__Work required__: Print nothing but the lines below starting at the line that holds "r2SCAN predicts that a" and ending at the line that holds "K 148 μV K⁻¹", including both, each exactly as written.

START Data shown

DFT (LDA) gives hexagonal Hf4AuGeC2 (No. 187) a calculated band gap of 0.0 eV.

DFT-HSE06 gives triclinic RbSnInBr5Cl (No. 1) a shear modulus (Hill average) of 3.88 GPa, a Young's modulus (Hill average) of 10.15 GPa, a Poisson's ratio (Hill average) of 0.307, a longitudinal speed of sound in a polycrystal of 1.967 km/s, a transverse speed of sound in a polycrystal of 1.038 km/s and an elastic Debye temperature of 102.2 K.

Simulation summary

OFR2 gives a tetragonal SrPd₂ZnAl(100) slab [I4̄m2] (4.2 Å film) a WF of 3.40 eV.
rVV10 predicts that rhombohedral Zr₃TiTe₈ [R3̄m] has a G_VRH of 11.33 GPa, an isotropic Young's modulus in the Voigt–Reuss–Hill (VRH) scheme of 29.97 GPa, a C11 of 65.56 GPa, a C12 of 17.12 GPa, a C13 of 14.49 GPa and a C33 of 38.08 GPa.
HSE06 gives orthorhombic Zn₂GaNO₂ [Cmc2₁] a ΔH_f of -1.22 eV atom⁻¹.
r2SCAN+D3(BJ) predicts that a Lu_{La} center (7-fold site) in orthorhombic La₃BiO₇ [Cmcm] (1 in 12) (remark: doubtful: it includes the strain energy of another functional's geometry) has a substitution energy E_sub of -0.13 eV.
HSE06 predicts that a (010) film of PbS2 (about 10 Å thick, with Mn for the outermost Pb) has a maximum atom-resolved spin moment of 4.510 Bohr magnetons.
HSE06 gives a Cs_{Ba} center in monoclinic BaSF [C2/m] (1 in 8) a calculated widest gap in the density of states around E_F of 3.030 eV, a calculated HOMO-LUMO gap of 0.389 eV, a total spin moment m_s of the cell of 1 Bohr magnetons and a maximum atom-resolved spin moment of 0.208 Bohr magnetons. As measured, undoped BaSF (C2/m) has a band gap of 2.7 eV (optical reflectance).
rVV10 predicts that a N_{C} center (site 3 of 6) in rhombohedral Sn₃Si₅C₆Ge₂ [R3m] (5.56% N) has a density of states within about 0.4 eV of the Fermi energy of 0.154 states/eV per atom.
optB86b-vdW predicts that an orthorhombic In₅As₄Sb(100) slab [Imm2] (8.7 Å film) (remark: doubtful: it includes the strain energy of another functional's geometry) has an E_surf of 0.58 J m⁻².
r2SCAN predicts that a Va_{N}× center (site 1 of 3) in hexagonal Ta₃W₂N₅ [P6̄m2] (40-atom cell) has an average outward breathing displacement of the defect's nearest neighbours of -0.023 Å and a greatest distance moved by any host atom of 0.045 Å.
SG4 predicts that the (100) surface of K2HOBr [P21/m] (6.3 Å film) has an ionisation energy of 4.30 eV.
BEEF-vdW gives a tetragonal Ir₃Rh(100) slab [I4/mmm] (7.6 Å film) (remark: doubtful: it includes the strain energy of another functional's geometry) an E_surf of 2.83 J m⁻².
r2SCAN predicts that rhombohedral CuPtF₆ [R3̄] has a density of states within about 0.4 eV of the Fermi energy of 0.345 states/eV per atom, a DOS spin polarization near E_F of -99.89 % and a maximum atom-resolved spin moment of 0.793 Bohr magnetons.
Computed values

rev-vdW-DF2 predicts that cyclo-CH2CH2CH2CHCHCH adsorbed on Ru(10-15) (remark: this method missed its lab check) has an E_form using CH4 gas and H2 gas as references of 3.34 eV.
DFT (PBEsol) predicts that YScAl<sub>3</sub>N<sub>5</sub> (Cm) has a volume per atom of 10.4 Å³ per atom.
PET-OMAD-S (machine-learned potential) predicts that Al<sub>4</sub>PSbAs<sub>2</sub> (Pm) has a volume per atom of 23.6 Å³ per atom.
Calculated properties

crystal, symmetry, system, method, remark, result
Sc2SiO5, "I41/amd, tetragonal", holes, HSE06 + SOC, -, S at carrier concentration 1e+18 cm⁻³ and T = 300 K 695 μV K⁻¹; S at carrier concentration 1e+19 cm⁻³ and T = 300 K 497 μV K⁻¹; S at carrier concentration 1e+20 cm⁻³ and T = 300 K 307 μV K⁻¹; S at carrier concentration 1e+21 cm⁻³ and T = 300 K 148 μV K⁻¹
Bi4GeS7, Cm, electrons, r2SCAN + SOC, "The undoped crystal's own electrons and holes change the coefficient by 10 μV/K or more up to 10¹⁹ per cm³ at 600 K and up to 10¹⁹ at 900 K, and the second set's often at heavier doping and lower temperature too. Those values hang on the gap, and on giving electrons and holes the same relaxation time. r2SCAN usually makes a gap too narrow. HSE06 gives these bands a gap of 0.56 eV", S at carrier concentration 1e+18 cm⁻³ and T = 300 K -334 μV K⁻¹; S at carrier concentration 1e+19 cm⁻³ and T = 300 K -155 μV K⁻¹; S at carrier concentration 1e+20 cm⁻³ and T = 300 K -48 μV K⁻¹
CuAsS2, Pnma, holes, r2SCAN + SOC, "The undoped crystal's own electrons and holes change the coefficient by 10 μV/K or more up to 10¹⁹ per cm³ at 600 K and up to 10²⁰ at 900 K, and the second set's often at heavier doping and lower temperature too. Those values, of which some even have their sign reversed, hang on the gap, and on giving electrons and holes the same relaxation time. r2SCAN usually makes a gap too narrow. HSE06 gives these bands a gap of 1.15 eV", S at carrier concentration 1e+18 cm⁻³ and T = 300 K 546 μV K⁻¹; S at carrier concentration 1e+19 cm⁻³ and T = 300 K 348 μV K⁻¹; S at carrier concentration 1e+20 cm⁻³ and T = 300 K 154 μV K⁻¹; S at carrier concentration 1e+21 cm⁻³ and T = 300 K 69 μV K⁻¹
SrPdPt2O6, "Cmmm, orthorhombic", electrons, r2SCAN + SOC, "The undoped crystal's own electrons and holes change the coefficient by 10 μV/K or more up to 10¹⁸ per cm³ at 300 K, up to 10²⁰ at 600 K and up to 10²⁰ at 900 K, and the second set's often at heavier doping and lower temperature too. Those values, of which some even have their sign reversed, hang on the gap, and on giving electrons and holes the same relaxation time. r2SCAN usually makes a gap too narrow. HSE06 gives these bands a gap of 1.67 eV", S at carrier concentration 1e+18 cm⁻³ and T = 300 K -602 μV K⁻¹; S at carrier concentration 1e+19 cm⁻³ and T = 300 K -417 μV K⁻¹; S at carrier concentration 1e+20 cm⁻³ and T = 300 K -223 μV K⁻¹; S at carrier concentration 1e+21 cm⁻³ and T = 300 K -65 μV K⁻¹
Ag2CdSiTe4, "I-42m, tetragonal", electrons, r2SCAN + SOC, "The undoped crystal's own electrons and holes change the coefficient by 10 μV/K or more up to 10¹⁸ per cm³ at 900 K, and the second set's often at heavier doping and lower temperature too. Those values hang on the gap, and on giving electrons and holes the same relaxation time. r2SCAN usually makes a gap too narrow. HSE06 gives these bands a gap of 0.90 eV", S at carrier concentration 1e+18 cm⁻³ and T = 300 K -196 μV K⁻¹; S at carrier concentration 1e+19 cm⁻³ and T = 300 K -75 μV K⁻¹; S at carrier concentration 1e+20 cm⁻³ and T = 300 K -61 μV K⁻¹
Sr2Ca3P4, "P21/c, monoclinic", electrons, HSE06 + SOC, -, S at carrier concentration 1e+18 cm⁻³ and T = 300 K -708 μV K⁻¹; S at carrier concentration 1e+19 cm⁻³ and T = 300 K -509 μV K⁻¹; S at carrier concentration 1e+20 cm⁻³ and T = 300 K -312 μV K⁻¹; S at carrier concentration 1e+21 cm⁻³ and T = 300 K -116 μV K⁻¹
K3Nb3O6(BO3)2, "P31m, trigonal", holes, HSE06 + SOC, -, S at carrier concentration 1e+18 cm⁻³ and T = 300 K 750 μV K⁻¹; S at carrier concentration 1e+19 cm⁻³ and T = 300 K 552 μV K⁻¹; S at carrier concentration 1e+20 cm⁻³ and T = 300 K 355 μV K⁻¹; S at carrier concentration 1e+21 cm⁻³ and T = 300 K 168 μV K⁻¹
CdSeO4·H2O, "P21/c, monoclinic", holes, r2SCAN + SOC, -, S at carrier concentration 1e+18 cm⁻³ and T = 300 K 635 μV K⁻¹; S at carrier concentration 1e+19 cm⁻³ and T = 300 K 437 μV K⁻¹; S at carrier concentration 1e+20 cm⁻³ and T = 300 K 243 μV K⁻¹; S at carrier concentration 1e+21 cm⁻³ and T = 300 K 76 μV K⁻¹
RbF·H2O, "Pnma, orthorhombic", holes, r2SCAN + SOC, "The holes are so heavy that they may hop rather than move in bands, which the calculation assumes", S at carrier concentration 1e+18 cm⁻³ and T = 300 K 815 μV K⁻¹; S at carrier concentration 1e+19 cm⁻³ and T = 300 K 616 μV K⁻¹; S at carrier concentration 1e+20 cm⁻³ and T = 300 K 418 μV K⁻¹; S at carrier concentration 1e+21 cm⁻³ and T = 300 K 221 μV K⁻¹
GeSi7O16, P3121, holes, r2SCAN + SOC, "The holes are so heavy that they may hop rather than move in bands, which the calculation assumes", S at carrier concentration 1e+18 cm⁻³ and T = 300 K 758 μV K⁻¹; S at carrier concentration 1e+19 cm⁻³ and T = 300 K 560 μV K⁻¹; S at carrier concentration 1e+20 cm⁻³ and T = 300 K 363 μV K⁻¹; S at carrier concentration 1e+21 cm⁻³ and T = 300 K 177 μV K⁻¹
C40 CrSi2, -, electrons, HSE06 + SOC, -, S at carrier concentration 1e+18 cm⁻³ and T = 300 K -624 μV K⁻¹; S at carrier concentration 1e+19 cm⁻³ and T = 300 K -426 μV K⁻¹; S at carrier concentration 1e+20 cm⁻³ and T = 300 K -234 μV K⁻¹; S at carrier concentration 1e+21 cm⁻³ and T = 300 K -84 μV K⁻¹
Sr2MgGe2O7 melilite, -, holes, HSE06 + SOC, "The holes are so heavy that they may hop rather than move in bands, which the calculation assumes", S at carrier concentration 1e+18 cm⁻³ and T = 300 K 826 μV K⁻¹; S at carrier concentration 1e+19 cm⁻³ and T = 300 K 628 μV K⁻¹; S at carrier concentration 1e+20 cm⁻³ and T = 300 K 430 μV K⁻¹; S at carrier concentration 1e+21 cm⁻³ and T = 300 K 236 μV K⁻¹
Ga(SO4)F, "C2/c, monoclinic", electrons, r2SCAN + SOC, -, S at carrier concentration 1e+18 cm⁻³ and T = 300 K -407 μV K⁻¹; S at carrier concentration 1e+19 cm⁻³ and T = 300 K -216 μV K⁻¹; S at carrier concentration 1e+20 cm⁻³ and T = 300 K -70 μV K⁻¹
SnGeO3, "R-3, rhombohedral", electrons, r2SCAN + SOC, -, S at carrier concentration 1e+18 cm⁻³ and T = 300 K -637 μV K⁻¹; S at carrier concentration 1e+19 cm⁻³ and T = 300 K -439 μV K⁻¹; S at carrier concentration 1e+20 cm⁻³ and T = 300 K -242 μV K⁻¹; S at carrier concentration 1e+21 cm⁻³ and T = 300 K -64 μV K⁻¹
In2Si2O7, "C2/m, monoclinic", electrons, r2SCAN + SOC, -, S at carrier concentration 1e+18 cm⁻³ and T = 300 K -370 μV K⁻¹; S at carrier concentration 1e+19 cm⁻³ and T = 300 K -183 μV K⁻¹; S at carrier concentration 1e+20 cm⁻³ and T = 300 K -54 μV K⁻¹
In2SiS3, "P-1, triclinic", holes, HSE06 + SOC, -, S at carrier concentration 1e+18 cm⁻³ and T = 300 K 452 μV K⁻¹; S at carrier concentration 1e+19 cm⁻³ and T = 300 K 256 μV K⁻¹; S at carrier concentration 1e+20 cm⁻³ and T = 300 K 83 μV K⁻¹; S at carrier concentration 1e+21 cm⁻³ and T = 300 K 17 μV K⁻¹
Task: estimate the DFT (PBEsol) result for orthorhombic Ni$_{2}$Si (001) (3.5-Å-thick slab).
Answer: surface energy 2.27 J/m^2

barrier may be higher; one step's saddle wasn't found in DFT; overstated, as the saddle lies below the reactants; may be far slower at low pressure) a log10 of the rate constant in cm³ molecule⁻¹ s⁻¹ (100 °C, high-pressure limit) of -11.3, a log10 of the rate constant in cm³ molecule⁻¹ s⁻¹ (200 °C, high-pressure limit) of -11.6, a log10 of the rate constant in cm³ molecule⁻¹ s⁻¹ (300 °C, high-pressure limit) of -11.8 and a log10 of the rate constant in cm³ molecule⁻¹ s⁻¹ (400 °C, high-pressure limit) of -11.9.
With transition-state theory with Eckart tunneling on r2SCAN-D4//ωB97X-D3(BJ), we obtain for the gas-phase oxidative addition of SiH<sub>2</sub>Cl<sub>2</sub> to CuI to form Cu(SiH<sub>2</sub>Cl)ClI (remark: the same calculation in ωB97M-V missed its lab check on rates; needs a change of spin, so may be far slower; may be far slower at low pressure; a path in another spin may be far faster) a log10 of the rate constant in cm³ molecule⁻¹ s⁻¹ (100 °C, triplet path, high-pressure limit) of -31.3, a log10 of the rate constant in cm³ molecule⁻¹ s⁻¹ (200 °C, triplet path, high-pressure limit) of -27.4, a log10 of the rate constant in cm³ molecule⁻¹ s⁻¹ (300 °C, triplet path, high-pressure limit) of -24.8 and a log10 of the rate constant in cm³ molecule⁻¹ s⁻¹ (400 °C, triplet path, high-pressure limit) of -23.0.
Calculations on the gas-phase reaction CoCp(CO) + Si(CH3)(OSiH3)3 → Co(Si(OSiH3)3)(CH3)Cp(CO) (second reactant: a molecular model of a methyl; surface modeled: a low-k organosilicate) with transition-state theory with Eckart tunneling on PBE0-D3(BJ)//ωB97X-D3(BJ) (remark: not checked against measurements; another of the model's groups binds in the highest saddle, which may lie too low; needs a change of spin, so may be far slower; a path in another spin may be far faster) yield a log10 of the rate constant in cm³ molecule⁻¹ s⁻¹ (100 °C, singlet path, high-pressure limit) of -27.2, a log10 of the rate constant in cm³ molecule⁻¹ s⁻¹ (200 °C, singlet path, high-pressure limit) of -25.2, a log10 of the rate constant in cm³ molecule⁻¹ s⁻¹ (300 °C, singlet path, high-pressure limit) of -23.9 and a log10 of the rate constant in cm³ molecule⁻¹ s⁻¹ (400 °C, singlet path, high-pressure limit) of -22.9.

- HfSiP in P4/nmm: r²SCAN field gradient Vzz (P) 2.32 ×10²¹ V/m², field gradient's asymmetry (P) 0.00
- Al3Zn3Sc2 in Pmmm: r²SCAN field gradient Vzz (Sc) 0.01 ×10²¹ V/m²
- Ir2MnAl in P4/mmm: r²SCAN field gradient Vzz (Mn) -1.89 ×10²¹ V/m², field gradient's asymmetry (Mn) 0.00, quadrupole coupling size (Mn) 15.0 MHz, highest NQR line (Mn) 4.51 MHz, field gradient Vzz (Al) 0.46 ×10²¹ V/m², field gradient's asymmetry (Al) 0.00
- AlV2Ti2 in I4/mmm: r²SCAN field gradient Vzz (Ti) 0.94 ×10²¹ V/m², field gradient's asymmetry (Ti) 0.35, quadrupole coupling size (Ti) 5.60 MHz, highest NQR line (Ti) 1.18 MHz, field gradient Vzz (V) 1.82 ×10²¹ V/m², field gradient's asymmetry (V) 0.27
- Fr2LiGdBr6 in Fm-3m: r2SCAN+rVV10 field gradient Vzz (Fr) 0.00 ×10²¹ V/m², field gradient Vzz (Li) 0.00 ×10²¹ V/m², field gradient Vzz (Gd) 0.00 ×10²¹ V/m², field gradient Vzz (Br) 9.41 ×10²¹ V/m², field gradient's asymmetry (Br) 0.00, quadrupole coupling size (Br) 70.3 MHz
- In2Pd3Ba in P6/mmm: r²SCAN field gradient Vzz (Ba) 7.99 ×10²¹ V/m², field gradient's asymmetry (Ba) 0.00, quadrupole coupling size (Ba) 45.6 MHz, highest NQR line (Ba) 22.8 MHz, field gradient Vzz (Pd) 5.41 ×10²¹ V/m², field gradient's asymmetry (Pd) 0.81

END Data shown

__Result of the exercise__:
r2SCAN predicts that a Va_{N}× center (site 1 of 3) in hexagonal Ta₃W₂N₅ [P6̄m2] (40-atom cell) has an average outward breathing displacement of the defect's nearest neighbours of -0.023 Å and a greatest distance moved by any host atom of 0.045 Å.
SG4 predicts that the (100) surface of K2HOBr [P21/m] (6.3 Å film) has an ionisation energy of 4.30 eV.
BEEF-vdW gives a tetragonal Ir₃Rh(100) slab [I4/mmm] (7.6 Å film) (remark: doubtful: it includes the strain energy of another functional's geometry) an E_surf of 2.83 J m⁻².
r2SCAN predicts that rhombohedral CuPtF₆ [R3̄] has a density of states within about 0.4 eV of the Fermi energy of 0.345 states/eV per atom, a DOS spin polarization near E_F of -99.89 % and a maximum atom-resolved spin moment of 0.793 Bohr magnetons.
Computed values

rev-vdW-DF2 predicts that cyclo-CH2CH2CH2CHCHCH adsorbed on Ru(10-15) (remark: this method missed its lab check) has an E_form using CH4 gas and H2 gas as references of 3.34 eV.
DFT (PBEsol) predicts that YScAl<sub>3</sub>N<sub>5</sub> (Cm) has a volume per atom of 10.4 Å³ per atom.
PET-OMAD-S (machine-learned potential) predicts that Al<sub>4</sub>PSbAs<sub>2</sub> (Pm) has a volume per atom of 23.6 Å³ per atom.
Calculated properties

crystal, symmetry, system, method, remark, result
Sc2SiO5, "I41/amd, tetragonal", holes, HSE06 + SOC, -, S at carrier concentration 1e+18 cm⁻³ and T = 300 K 695 μV K⁻¹; S at carrier concentration 1e+19 cm⁻³ and T = 300 K 497 μV K⁻¹; S at carrier concentration 1e+20 cm⁻³ and T = 300 K 307 μV K⁻¹; S at carrier concentration 1e+21 cm⁻³ and T = 300 K 148 μV K⁻¹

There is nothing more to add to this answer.